Breakfast is a fairly simple affair, if anything can be simple with 5 kids.   Roman has 1 piece of toast with cinnamon sugar and a couple bowls of cereal.  He can manage his meal himself.  Deacon has toast, which he can do himself, although I usually help him with it if I am in the kitchen.  Lincoln has toast as well.  Berean has toast or cereal or a banana.  She is not a big breakfast girl.  Everyn eats toast and bananas.  I eat toast.

Not too complicated, but that is a lot of toast to decorate.

For lunch we have mac and cheese, french toast, pancakes, grilled cheese, chicken nuggets, pizza, dutch babies, waffles, eggs, quesadillas.  We have fruit, yogurt and applesauce for snacks. 

But supper is so daunting.  After we finish up school for the day, and I tidy up the house and take care of any other random things that need to be done- the absolute last thing I want to do is make supper.  Especially since I usually don't have a plan.

I do make freezer meals, but Noah doesn't like to have those every night of the week, and it does take a fair amount of time to make them all at once.  We usually eat one freezer meal a week, and I think that adds a nice balance.

I have tried to plan the weeks menu and make up my shopping list, but I will be honest with you: it doesn't happen.  I may plan the menu but not get the list made, or I may not ever get to either, or I may miss my opprotunity to get to the grocery store and end up sending Noah without a list because of a time crunch.  Even if I get to the store, I gotta make sure I have the recipes and that I prep what needs to be prepped and often all those things just don't come together.

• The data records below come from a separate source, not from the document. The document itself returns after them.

ML-r2SCAN predicts that ScNb2O6 (#2) has a predicted band-gap deformation potential dE_g/d ln V of 2.10 eV.
ML-r2SCAN gives AgCuY2O4 (#187) a predicted band-gap deformation potential dE_g/d ln V of -2.20 eV.
ML-r2SCAN+rVV10 predicts that BaCr3Sn2Te4S4 (#11) has a predicted band-gap deformation potential dE_g/d ln V of 1.16 eV.
ML-r2SCAN predicts that C3MgO4 (#47) has a predicted band-gap deformation potential dE_g/d ln V of 2.04 eV.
| Crystal | Symmetry | Method | Hole effective mass mh* in the (001) plane [m₀] |
|---|---|---|---|
| Rb2HfCl6 (rubidium hafnium chloride) | P31c, trigonal | ML-r2SCAN+rVV10 | 4 |
| RbReO4 (rubidium perrhenate) | I41/amd, tetragonal | ML-r²SCAN | 8 |
| FrVSe2 | R-3m, rhombohedral | ML-r²SCAN | 1.8 |
| InCoPF6 | P3, trigonal | ML-r2SCAN+U+rVV10 | 4 |
| SnGeSi2 | I-42d, tetragonal | ML-r²SCAN | 0.25 |
| Rb2KCoOF5 | I4mm, tetragonal | ML-r2SCAN+U | 11 |
| AgZn2YSe4 | I-42m, tetragonal | ML-r2SCAN+rVV10 | 1.2 |
| CsLi2YCl6 | R3, rhombohedral | ML-r2SCAN+rVV10 | 7 |
| Fr3MgBa2Br9 | P63/m, hexagonal | ML-r2SCAN+rVV10 | 5 |
| BaSnN2 | P4/nmm, tetragonal | ML-r²SCAN | 1.1 |
| Na5Mg4TcI2O18 | P41 | ML-r²SCAN | 21 |
| CsTl2Co2F11 | R3, rhombohedral | ML-r2SCAN+U | 24 |
| KLiSnF6 | P312, trigonal | ML-r²SCAN | 30 |
| Ga2S3 | P3m1 | ML-r2SCAN+rVV10 | 1.3 |
| Nd3CoGaS7 | P63, hexagonal | ML-r²SCAN | 7 |
| Cs3MgPb2Cl9 | P-3m1, trigonal | ML-r2SCAN+rVV10 | 0.8 |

Output of a DFT surrogate for materials that may not exist (not simulated directly):

Within ML-r2SCAN+rVV10, Fm-3m PtIn2(110) on P63mc ZnO(11-20) (remark: this method failed a lab check) is found to have an ideal work of separation of 1.09 J/m2.
LaNbO<sub>4</sub>(110) grown on rhombohedral Al<sub>2</sub>O<sub>3</sub>(0001) was studied in ML-r2SCAN+rVV10 (remark: this method failed a lab check), where its ideal work of separation equals 2.01 J/m2.
I4/mmm Ba4As2O(101) on Pmc21 InGaN2(010) [wurtzite (10-10)] was studied in ML-r2SCAN+rVV10 (remark: this method failed a lab check), where its ideal work of separation equals 1.42 J/m2.
BaTe(100) grown on Ca<sub>3</sub>BiN(100) was studied in ML-r2SCAN+rVV10 (remark: this method failed a lab check), where its ideal work of separation equals 0.70 J/m2.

Approximate values from a learned model for possibly hypothetical materials (not simulated directly)

Compound  Space group  Functional  Mean linear thermal expansion coefficient at 300 K from r2SCAN [10⁻⁶/K]
In2SnO5  I41/amd  ML-r2SCAN, quasi-harmonic to first order  5.9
1. K2CaPbCl6 (P2_1/c, no. 14): ML-r²SCAN shifted to the HSE06 gap with spin–orbit coupling ideal solar cell efficiency for a 0.5 μm thick absorber with direct absorption only 0.0 %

Properties predicted by machine learning for possibly hypothetical materials (not simulated directly):

amorphous As56La44 oxynitride with 24% N; ML-DFT-r2SCAN (remark: a learned potential made the glass); static dielectric constant ε0: 18
germanium-arsenic-selenium glass (56 at.% Ge, 21 at.% As and 23 at.% Se); ML-DFT-r2SCAN (remark: a learned potential made the glass); static dielectric constant ε0: 21
amorphous Zn59Ga25W16 oxide; ML-DFT-r2SCAN (remark: a learned potential made the glass); static dielectric constant ε0: 13
Al28La12O60 glass; ML-DFT-r2SCAN (remark: a learned potential made the glass); static dielectric constant ε0: 14
amorphous Ge52Ta33Bi15 oxide; ML-DFT-r2SCAN (remark: a learned potential made the glass); static dielectric constant ε0: 12
amorphous Si23C28H49 at 2.448 g/cm³; ML-DFT-r2SCAN (remark: a learned potential made the glass); static dielectric constant ε0: 7.4
amorphous Ge61Ti18Te16Al5 oxide; ML-DFT-r2SCAN (remark: a learned potential made the glass); static dielectric constant ε0: 9
Zn17Hf10.1In8.5Sn4.8O59.6 glass; ML-DFT-r2SCAN (remark: a learned potential made the glass); static dielectric constant ε0: 16
Sn13.6Si9.9Zr6.5In4.1O66 glass; ML-DFT-r2SCAN (remark: a learned potential made the glass); static dielectric constant ε0: 12
Ti24.7La6.2Si3.4O65.6 glass; ML-DFT-r2SCAN (remark: a learned potential made the glass); static dielectric constant ε0: 25
Zn14.3Sn11.6Ge9.7In3.1O61.4 glass; ML-DFT-r2SCAN (remark: a learned potential made the glass); static dielectric constant ε0: 13
Al19.5Si7.9Hf6Zr4.1O56.9N5.6 glass; ML-DFT-r2SCAN (remark: a learned potential made the glass); static dielectric constant ε0: 11
amorphous Hf78Lu22 oxynitride with 50% N; ML-DFT-r2SCAN (remark: a learned potential made the glass); static dielectric constant ε0: 23
amorphous Pd87La13 oxide; ML-DFT-r2SCAN (remark: a learned potential made the glass); static dielectric constant ε0: 17
Si18.5Ca13.1Sc6.3Al4.2O41.7N16.2 glass; ML-DFT-r2SCAN (remark: a learned potential made the glass); static dielectric constant ε0: 11
amorphous C73P23Al4 oxide; ML-DFT-r2SCAN (remark: a learned potential made the glass); static dielectric constant ε0: 4.8
amorphous Zr42Ti32Ni26 oxide; ML-DFT-r2SCAN (remark: a learned potential made the glass); static dielectric constant ε0: 23
amorphous Al55Si31Sn14 oxide; ML-DFT-r2SCAN (remark: a learned potential made the glass); static dielectric constant ε0: 8
Si0.394B0.408N0.197:H glass (29 at.% H, mass density 1.733 g cm⁻³); ML-DFT-r2SCAN (remark: a learned potential made the glass); static dielectric constant ε0: 8
amorphous Sn52Ga34In14 oxide; ML-DFT-r2SCAN (remark: a learned potential made the glass); static dielectric constant ε0: 14
amorphous Ge29Sb37Se34; ML-DFT-r2SCAN (remark: a learned potential made the glass); static dielectric constant ε0: 29
Al32.1Si6.6O61.3 glass; ML-DFT-r2SCAN (remark: a learned potential made the glass); static dielectric constant ε0: 8
Ga31.5Zn7Hf2.5O59.1 glass; ML-DFT-r2SCAN (remark: a learned potential made the glass); static dielectric constant ε0: 12
amorphous Mo84Ca16 oxynitride with 52% N; ML-DFT-r2SCAN (remark: a learned potential made the glass); static dielectric constant ε0: 21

All of this food drama leads to multiple trips to the store, random meals, pizza all accompanied by a lot of mealtime stress.

What to do? What to do?

Last month I joined emeals.  (this is in no way an endorsement for emeals, they don't even know I am writing this.  This is just me saying what I am using for meal planning right now).  I signed up for the Paleo family plan and now once a week they email me the recipes and a grocery list for 7 paleo-style meals. 

I don't make 7 suppers a week, so when I get the email, I print it out and glance over it. I highlight the 4-5 meals that I am going to make and cross the items off the grocery list for the meals I am declining (this is super easy because the grocery list is all numbered by which meal it goes to).  I see if I have any of the items in my cupboard or freezer and cross those off too. All this takes approximately 10 minutes.

I set the list aside and grab it or give it to Noah when one of us has a chance for the weekly shopping trip.  Come home from the store and pin the recipes to the refridgerator.  Whoever is home to make dinner can just grab a recipe, knowing that all the ingredients are in house and ready to go.

Some of the meals are crockpot, some need to be marinated before hand, but on the Paleo diet everything is pretty simple and healthy.

The picture above is part of our supper tonight (isn't it pretty?) We are eating lots of veggies, but they are prepared well and have been delicious.  There is usually enough food for Noah to take for the lunch the next day, and the boys have been no more whiny than usual.

Yes, I am taking time to prepare meals but I gotta tell you, the stress is (for the most part) gone.  I am finding that I actually dislike it a lot less when I actually have everything right there and I don't have to go hunting or discover that the can of beans I thought I had was really corn. 

I am hoping that I don't just love this for awhile and then get tired of it, I am hoping that it inspires me to be more creative in the kitchen, to make healthier meals and to get my kids to be more adventurous!